Men who program radio stations firmly believe, for the most part, that slow music is evil. They want their radio stations to be exciting. How are you going to do that with a lot of slow songs? Sound familiar?
What a lot of stations do to fix this is pass the problem along to Selector. They tell the scheduling system to keep the tempo of the music at a certain level, and force the songs played out of newscasts and the top of the hour to have more tempo and energy. The result: Rotations are complete nonsense. Daypart control is damaged, or else that too is maintained, but the rotations are thrown even further out of balance.
In short, programmers don't believe the research. And they do what they need to do to get their way.
There is a lot we could talk about. We could examine why the research seems to contradict the common sense or at least the desires of the programmers. We could talk about techniques to minimize the damage from trying to solve the problem with the scheduling system.
But let's back up and talk about the original goal: An exciting radio station with the pacing and energy you want.
Just to come clean about where I stand on this, I have a tendency to believe the research. And I think that music has only one job to do. It must be liked. Period. Nothing else.
The music played on your radio station doesn't have to adjust your tempo, or give you a cool "flow" coming out of the news, or provide an excuse to pump your fist in the air!
How ELSE can you create an exciting, energetic radio station?
The announcers must clearly communicate that they are passionate about the music.
The most popular songs are all about passion. They are intense. They can cost hundreds of thousands of dollars or more to produce. Huge teams of people work on a hit album. They care. The fans care. The writers of the song care. The singer cares.
There is so much energy and passion in even the "softest" song. But if you want to take part in all of this energy, then the announcer has to care, and show the audience he/she cares.
Be, for just a few seconds, the biggest fan that artist ever had. Have empathy for the listener who is a fan. Nothing complicated about that, right? Right.
So there is ZERO excuse for that passion and caring and excitement not to be there, and to be there every break. Fire anybody who won't or can't keep up with the fans, the producer, the writer, the singer...
The station must be a cheerleader. Do you actively, frequently tell the listeners that you play the best music? You must! Communicating your overt benefit is not an option.
Don't forget, you (should) spend a lot of time, energy and money doing the research and scheduling. Not to mention, most of you have devoted many years of your life trying to become really good at just this sort of thing. So tell the listeners what you're doing that you are rightly proud of. Or, if you think they already know, REMIND THE LISTENERS.

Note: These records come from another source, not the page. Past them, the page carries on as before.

Estimates from a network trained on simulations for materials that may not exist.

Q: What does ML-RPBE give for the (100) surface of Rh3SiB [P21/m]?
A: The γ_surf is 1.52 J/m^2.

Crystal & Method & Predicted band gap E_g of Hg₀.₄₃₇₅Cd₀.₂₅Mg₀.₃₁₂₅Te [eV] \\
\hline
Hg₀.₄₃₇₅Cd₀.₂₅Mg₀.₃₁₂₅Te–CdMgTe (Cd fraction 0.75) heterointerface, (001) orientation, at the in-plane lattice constant of CdTe & ML-HSE06 + spin-orbit coupling & 0.97 \\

Music montages of upcoming great music, promos, liners, sweepers, jingles... you must have all of these going, and they need to have passion and energy.
That doesn't mean you scream at the listeners if you program a station for adults. That kind of energy is the kind of energy that has meaning to a 17 year old Metallica fan. So think about what an adult in your target age group who is passionate about something sounds like when she's talking to her best friend. What words does she use? Duplicate that passion. Fake it. Hey, this is an acting job.

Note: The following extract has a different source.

Surrogate-model predictions for known or invented materials

With ML-DFT-r2SCAN, we obtain for CaIr3(213) [I4/mmm, #139] a WF of 3.73 eV. Calculations on a tetragonal WSi2(001) contact to half-Heusler TaRuSb(110) with ML-r2SCAN+rVV10 with HSE06 band edges (remark: this method failed a lab check) yield a Schottky barrier Φn of 0.56 eV. Calculations on amorphous SiSnON (21.5 at.% Si, 16.3 at.% Sn, 35.5 at.% O and 26.7 at.% N) with ML-r2SCAN with HSE06's shift (remark: a learned potential made the glass; this method failed a lab check) yield a predicted optical band gap Eg from the Tauc plot of 3.18 eV. Calculations on TlEr4In6SbS18 [Pm, #6] with ML-HSE06+D3 (remark: 4f levels left out) yield a predicted Eg of 2.21 eV.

And how hard can it be when you're building prerecorded elements? You can go back and do it over and over until you can hear the commitment, the excitement, the credibility just jump out of the speaker (and if it is all an acting job, great. Somebody earned their pay).
If you target women, use a lot of women in your promos, liners and sweepers. Capture passion and excitement the way they express it.
And by the way, this applies to your news and other programming elements as much or more than it does to the music.
You do a lot of things on your station, right? And that means that there is a lot of opportunity to be excellent, and to be excited about it.